Task directions
Your answer should be the lines from the start of the records through the line with "32-atom cell, μi", copied word for word.

Collected data entries:
{"compound": "Co1 Ta1 (10-10)", "space_group": "P6_3/mmc, hexagonal", "system": "thickness t = 8.6 Å", "method": "r²SCAN", "electronic DOS in a window of about ±0.2 eV centered on the Fermi energy [states/eV per atom]": 1.109}
{"compound": "Al1 Ir1 Li1 Nb1", "space_group": "F-43m, cubic", "system": "point defect Li_Ir^{0}, 32-atom cell, μi = μi(pure element)", "method": "PET-OMat-S (machine-learned potential)", "energy of formation [eV]": 4.51}
{"compound": "Bi2 Ir1 Sc4 (100)", "space_group": "I4/mcm, tetragonal", "system": "thickness t = 11.0 Å", "method": "GGA-PBEsol", "surface formation energy [J/m^2]": 1.22}
{"compound": "beta-MgMoO4", "system": "point defect Ti_Mo (site 1 of 2), site fraction 1/4", "method": "HSE", "cell length a [Å]": 10.52, "b [Å]": 9.245, "c [Å]": 6.972, "average bond length at the dopant site (4 nearest neighbors) [Å]": 1.817, "ΔV_atom/V_atom [%]": 0.282}
{"compound": "Ag9 Ga1 In2", "space_group": "P4/mmm, tetragonal", "system": "point defect In_i^{0}, supercell size: 24 atoms", "method": "GGA-PBEsol", "remark": "doubtful", "electronic DOS in a window of about ±0.4 eV centered on the Fermi energy [states/eV per atom]": 0.263}
{"compound": "Au2 Hg1 Y2 Zn2", "space_group": "C2/m, monoclinic", "method": "HSE", "electronic DOS in a window of about ±0.4 eV centered on the Fermi energy [states/eV per atom]": 0.405, "energy of mixing ΔE_mix (reference states: Y2Au2Zn3 and Y2Au2Hg3, both in space group C2/m) [meV atom⁻¹]": -16.68}
{"compound": "S1 Se2 Zn3", "space_group": "Cc, monoclinic", "system": "point defect Cl_S, site fraction 1/6", "method": "LDA", "remark": "doubtful: it includes the strain energy of another functional's geometry", "substitutional energy [eV]": 1.67}
{"compound": "UNI", "space_group": "P4/nmm", "system": "sheet, 1 layer", "method": "LDA+U", "VBM depth below vacuum [eV]": 4.93}
{"compound": "K4ZnSb2", "space_group": "R-3m", "system": "(11-20) surface, 11.9 Å film", "method": "HSE", "computed Eg [eV]": 1.14}
{"compound": "Ga2 Ni1 Zr6", "space_group": "P-62m, hexagonal", "method": "r²SCAN", "cell length a [Å]": 7.820, "c [Å]": 3.387}
{"compound": "TiMo3S2Se6", "space_group": "P3m1", "system": "neutral S vacancy (site 1 of 2), 48-atom cell, from the pure elements", "method": "HSE", "remark": "doubtful: it includes the strain energy of another functional's geometry", "energy of formation [eV]": 3.48}
{"compound": "Cr4NiGaS8", "space_group": "F-43m", "method": "GGA-PBEsol", "cell length a [Å]": 9.724}
{"compound": "Fe2 Ru1 Zr3", "space_group": "P4/mmm, tetragonal", "system": "point defect Vac_Zr^{0} (8-fold site), supercell size: 24 atoms", "method": "GGA-PBEsol", "average outward displacement of the defect's nearest neighbors [Å]": 0.076, "largest host-atom relaxation distance [Å]": 0.262}
{"compound": "IrCo8", "space_group": "I4/mmm", "method": "GGA-PBEsol", "ΔHf [eV/atom]": 0.04}
{"compound": "Hf2 N3 Sr1", "space_group": "C2/m, monoclinic", "system": "point defect P_N (4-fold site), site fraction 1/15", "method": "GGA-PBEsol", "electronic DOS in a window of about ±0.4 eV centered on the Fermi energy [states/eV per atom]": 0.263}
{"compound": "Mg2CdN2", "space_group": "I4/mmm", "system": "(110) surface, 8.8 Å film", "method": "GGA-PBEsol", "VBM depth below vacuum [eV]": 4.23}
{"compound": "CaSc2MoO6", "space_group": "R3", "method": "r²SCAN", "cell length a [Å]": 5.415, "c [Å]": 14.42}
{"compound": "NiAu3", "space_group": "P4/mmm", "method": "LDA", "electronic DOS in a window of about ±0.2 eV centered on the Fermi energy [states/eV per atom]": 0.546, "average Fermi velocity [10⁵ m/s]": 5.358}
{"compound": "K2 Se4 Tl1 V1 (001)", "space_group": "I-42m, tetragonal", "system": "thickness t = 19.1 Å", "method": "r²SCAN", "EA [eV]": 4.43}
{"compound": "Bi1 In1 Ni1 (110)", "space_group": "F-43m, cubic", "system": "thickness t = 4.5 Å", "method": "optPBE-vdW", "electronic DOS in a window of about ±0.2 eV centered on the Fermi energy [states/eV per atom]": 0.511}
{"compound": "Al2 Pd2 Zn3 (100)", "space_group": "C2/m, monoclinic", "system": "thickness t = 8.7 Å", "method": "BLYP", "remark": "doubtful: it includes the strain energy of another functional's geometry", "surface formation energy [J/m^2]": 0.57}
{"compound": "Ge1 Mg2 Pt1 Sr1 (100)", "space_group": "I4mm, tetragonal", "system": "thickness t = 8.8 Å", "method": "HSE", "remark": "doubtful: it includes the strain energy of another functional's geometry", "surface formation energy [J/m^2]": 1.01}
{"compound": "Si2GeSn", "space_group": "Pmm2", "method": "optPBE-vdW", "electronic DOS in a window of about ±0.4 eV centered on the Fermi energy [states/eV per atom]": 0.100}
{"compound": "Ba2 Pt1 Si1 (11-20)", "space_group": "R3m, rhombohedral", "system": "thickness t = 8.6 Å", "method": "BEEF-vdW", "E_vac − EF [eV]": 2.60}
{"compound": "SrMgPd2", "space_group": "R-3m", "system": "(11-20) surface, 9.0 Å film", "method": "N12", "remark": "doubtful", "electronic DOS in a window of about ±0.2 eV centered on the Fermi energy [states/eV per atom]": 0.370}
{"compound": "As2 Li4 Sr1 (11-20)", "space_group": "R-3m, rhombohedral", "system": "thickness t = 8.7 Å", "method": "PET-OMAD-S+D3(BJ) (machine-learned potential)", "surface formation energy [J/m^2]": 1.19}
{"compound": "Zr3AlC2 MAX phase", "space_group": "P63/mmc", "system": "O substituting for C, 25% O", "method": "BLYP", "electronic DOS in a window of about ±0.4 eV centered on the Fermi energy [states/eV per atom]": 0.389}
{"compound": "Ca1 P4 Sr2 (010)", "space_group": "Fdd2, orthorhombic", "system": "thickness t = 12.8 Å", "method": "r²SCAN", "VBM depth below vacuum [eV]": 3.35}
{"compound": "Au1 I4 Na1 O12", "space_group": "P1, triclinic", "system": "point defect Si_I (site 2 of 4), site fraction 1/8", "method": "HSE", "computed largest gap near EF [eV]": 1.652, "computed energy separation between the highest filled and lowest empty states [eV]": 1.652, "total spin moment ms of the cell [Bohr magnetons]": 1, "maximum site-projected spin moment [Bohr magnetons]": 0.273, "observed": "undoped Au1 I4 Na1 O12 (P1): band gap 2.6 eV"}
{"compound": "La3CuSnS7", "space_group": "P63", "system": "As substituting for S (site 3 of 3), 1 in 28", "method": "GGA-PBEsol", "total spin moment ms of the cell [Bohr magnetons]": 1, "maximum site-projected spin moment [Bohr magnetons]": 0.239}
{"compound": "As1 Co2 Cu2 Lu2 P3", "space_group": "C2, monoclinic", "method": "GGA-PBEsol", "electronic DOS in a window of about ±0.4 eV centered on the Fermi energy [states/eV per atom]": 0.363, "energy of mixing ΔE_mix (reference states: LuCuCoP2 and LuCuCoAs2, both in space group I-4m2) [meV atom⁻¹]": 6.388}
{"compound": "As2 Fe1 Zr6", "space_group": "P-62m, hexagonal", "method": "PET-OMat-S (machine-learned potential)", "bulk modulus B0 [GPa]": 117}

Response to the exercise
{"compound": "Co1 Ta1 (10-10)", "space_group": "P6_3/mmc, hexagonal", "system": "thickness t = 8.6 Å", "method": "r²SCAN", "electronic DOS in a window of about ±0.2 eV centered on the Fermi energy [states/eV per atom]": 1.109}
{"compound": "Al1 Ir1 Li1 Nb1", "space_group": "F-43m, cubic", "system": "point defect Li_Ir^{0}, 32-atom cell, μi = μi(pure element)", "method": "PET-OMat-S (machine-learned potential)", "energy of formation [eV]": 4.51}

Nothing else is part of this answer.